> How to complete this task: Only some lines are wanted. Transcribe, exactly, the lines below from the line with "Within r2SCAN meta-GGA, FeNi2" up to and including the line with "hexagonal CdIn₂GeO₆ [P6̄m2]".

> Input:
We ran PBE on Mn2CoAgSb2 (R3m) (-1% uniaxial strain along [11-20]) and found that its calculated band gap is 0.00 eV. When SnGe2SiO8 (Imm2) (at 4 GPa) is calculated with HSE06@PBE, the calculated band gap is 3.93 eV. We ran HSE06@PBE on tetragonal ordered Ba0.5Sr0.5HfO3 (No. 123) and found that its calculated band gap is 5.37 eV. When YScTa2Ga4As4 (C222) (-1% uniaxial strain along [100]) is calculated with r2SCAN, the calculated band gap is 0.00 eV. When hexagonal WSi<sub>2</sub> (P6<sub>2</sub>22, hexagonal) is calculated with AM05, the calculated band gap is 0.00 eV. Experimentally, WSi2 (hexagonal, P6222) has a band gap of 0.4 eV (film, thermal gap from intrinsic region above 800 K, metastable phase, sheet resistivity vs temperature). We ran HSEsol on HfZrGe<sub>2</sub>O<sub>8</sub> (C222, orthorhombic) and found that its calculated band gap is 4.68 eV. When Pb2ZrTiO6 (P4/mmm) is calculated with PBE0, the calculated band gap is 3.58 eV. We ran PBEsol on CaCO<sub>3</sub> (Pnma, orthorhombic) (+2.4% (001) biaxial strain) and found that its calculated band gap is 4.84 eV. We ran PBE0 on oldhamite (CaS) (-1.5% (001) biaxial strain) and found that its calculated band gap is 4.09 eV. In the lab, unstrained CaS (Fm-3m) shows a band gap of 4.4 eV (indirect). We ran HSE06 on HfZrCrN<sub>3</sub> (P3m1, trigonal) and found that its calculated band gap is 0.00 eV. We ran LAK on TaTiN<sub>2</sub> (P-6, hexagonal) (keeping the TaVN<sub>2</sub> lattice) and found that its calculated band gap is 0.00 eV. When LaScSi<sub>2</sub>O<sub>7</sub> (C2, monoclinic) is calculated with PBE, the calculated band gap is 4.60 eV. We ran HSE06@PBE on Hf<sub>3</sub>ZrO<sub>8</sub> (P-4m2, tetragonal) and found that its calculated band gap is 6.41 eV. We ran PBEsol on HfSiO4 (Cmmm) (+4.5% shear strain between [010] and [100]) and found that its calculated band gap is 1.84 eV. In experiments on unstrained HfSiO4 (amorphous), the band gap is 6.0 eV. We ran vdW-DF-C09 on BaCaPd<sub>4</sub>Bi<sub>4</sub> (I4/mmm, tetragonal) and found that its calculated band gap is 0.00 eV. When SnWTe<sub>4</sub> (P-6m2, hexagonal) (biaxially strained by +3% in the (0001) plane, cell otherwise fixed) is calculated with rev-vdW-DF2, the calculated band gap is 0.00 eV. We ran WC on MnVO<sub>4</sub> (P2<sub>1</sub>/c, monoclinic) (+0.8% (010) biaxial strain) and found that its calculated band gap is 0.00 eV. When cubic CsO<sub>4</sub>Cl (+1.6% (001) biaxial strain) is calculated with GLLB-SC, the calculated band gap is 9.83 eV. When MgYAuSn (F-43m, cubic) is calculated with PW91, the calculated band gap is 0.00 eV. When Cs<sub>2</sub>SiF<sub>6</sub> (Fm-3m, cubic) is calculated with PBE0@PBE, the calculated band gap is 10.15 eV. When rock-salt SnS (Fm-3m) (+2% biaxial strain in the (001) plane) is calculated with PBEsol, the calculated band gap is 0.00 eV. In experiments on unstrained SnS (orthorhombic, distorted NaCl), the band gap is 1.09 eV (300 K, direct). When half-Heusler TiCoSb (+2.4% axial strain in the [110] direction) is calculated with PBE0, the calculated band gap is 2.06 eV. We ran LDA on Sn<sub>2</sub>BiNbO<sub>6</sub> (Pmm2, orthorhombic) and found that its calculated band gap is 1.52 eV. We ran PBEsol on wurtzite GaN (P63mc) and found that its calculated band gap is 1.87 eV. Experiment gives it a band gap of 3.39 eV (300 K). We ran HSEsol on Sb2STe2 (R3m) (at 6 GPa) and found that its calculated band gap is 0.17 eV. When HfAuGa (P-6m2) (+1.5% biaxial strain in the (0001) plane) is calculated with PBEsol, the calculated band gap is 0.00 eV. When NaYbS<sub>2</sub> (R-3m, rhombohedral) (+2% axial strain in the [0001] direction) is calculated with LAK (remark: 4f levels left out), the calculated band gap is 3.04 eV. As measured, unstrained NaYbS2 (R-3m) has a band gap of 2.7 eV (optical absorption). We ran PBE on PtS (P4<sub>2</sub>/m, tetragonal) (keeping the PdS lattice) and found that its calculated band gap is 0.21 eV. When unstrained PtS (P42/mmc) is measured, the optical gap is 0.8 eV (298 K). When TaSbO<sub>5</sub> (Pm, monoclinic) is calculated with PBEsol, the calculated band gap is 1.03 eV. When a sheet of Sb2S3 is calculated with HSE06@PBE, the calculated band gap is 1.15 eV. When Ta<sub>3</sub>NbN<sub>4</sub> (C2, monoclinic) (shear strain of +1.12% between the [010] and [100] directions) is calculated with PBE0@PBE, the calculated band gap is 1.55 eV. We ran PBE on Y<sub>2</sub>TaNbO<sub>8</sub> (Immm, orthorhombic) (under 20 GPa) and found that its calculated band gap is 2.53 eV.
---
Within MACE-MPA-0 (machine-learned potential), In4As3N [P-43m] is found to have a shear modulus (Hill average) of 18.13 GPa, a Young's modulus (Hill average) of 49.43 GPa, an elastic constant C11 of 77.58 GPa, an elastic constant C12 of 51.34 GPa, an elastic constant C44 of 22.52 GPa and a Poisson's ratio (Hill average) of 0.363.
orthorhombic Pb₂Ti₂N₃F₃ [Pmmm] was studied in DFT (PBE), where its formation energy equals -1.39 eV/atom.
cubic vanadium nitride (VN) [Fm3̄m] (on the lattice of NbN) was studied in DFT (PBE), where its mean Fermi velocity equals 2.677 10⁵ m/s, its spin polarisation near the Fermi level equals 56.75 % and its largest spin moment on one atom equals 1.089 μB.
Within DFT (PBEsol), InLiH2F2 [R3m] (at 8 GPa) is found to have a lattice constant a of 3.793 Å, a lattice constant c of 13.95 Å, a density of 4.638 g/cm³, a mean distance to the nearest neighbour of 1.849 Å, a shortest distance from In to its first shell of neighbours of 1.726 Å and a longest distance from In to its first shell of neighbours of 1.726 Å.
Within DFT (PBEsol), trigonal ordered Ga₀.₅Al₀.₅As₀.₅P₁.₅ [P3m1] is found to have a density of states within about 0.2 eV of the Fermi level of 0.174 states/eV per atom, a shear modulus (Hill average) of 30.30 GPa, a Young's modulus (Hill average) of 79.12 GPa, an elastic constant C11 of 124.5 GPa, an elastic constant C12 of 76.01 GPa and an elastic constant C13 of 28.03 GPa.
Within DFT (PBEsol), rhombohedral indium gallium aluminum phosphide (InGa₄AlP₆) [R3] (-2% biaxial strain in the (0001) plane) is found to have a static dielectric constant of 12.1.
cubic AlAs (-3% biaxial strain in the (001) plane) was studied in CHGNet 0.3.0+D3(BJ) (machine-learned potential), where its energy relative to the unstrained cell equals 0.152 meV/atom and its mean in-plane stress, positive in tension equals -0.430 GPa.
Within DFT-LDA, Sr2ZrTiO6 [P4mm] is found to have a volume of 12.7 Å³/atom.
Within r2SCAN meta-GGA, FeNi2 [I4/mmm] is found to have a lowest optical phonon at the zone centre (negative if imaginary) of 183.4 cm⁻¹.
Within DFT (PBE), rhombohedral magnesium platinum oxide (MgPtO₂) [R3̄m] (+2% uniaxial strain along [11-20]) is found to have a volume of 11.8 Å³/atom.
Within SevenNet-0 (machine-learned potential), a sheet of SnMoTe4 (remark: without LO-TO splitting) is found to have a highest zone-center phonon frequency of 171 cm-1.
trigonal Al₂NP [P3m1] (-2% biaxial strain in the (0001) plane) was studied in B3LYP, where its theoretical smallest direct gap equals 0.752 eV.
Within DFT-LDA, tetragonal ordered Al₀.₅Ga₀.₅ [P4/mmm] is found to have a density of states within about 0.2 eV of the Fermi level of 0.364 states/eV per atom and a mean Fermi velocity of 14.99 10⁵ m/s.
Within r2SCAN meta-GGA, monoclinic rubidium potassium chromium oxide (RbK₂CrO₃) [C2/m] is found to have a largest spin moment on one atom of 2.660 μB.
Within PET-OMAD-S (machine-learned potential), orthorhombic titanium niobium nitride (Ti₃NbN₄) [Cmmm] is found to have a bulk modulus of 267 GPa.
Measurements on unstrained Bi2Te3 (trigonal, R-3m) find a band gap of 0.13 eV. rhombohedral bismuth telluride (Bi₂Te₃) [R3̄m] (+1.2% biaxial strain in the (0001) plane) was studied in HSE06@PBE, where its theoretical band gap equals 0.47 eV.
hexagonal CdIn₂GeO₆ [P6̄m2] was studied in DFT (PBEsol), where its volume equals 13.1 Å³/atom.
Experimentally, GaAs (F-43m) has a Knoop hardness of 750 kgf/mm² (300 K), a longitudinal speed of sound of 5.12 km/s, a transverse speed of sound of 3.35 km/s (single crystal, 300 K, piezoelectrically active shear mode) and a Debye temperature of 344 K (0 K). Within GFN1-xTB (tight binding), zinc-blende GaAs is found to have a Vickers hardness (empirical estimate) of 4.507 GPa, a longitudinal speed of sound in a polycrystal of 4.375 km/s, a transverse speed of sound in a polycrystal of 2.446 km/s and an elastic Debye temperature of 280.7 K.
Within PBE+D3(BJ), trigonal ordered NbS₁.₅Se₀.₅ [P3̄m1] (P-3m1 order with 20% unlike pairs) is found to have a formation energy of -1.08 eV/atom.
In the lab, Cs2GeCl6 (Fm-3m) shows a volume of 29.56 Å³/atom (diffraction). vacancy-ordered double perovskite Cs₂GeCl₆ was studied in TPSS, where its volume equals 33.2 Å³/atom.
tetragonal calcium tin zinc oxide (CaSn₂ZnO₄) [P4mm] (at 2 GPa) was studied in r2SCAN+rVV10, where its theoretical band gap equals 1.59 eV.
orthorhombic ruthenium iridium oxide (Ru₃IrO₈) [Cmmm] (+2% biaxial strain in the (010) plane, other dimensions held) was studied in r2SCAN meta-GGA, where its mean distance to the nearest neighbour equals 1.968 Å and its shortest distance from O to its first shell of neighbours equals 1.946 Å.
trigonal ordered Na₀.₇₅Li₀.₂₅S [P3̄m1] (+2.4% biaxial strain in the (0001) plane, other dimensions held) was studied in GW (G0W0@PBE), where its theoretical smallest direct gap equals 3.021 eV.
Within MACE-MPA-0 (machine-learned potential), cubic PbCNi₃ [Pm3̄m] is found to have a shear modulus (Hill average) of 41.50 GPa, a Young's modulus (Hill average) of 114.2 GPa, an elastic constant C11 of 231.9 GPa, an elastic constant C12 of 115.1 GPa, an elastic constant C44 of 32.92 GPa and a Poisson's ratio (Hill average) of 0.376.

> Worked solution:
Within r2SCAN meta-GGA, FeNi2 [I4/mmm] is found to have a lowest optical phonon at the zone centre (negative if imaginary) of 183.4 cm⁻¹.
Within DFT (PBE), rhombohedral magnesium platinum oxide (MgPtO₂) [R3̄m] (+2% uniaxial strain along [11-20]) is found to have a volume of 11.8 Å³/atom.
Within SevenNet-0 (machine-learned potential), a sheet of SnMoTe4 (remark: without LO-TO splitting) is found to have a highest zone-center phonon frequency of 171 cm-1.
trigonal Al₂NP [P3m1] (-2% biaxial strain in the (0001) plane) was studied in B3LYP, where its theoretical smallest direct gap equals 0.752 eV.
Within DFT-LDA, tetragonal ordered Al₀.₅Ga₀.₅ [P4/mmm] is found to have a density of states within about 0.2 eV of the Fermi level of 0.364 states/eV per atom and a mean Fermi velocity of 14.99 10⁵ m/s.
Within r2SCAN meta-GGA, monoclinic rubidium potassium chromium oxide (RbK₂CrO₃) [C2/m] is found to have a largest spin moment on one atom of 2.660 μB.
Within PET-OMAD-S (machine-learned potential), orthorhombic titanium niobium nitride (Ti₃NbN₄) [Cmmm] is found to have a bulk modulus of 267 GPa.
Measurements on unstrained Bi2Te3 (trigonal, R-3m) find a band gap of 0.13 eV. rhombohedral bismuth telluride (Bi₂Te₃) [R3̄m] (+1.2% biaxial strain in the (0001) plane) was studied in HSE06@PBE, where its theoretical band gap equals 0.47 eV.
hexagonal CdIn₂GeO₆ [P6̄m2] was studied in DFT (PBEsol), where its volume equals 13.1 Å³/atom.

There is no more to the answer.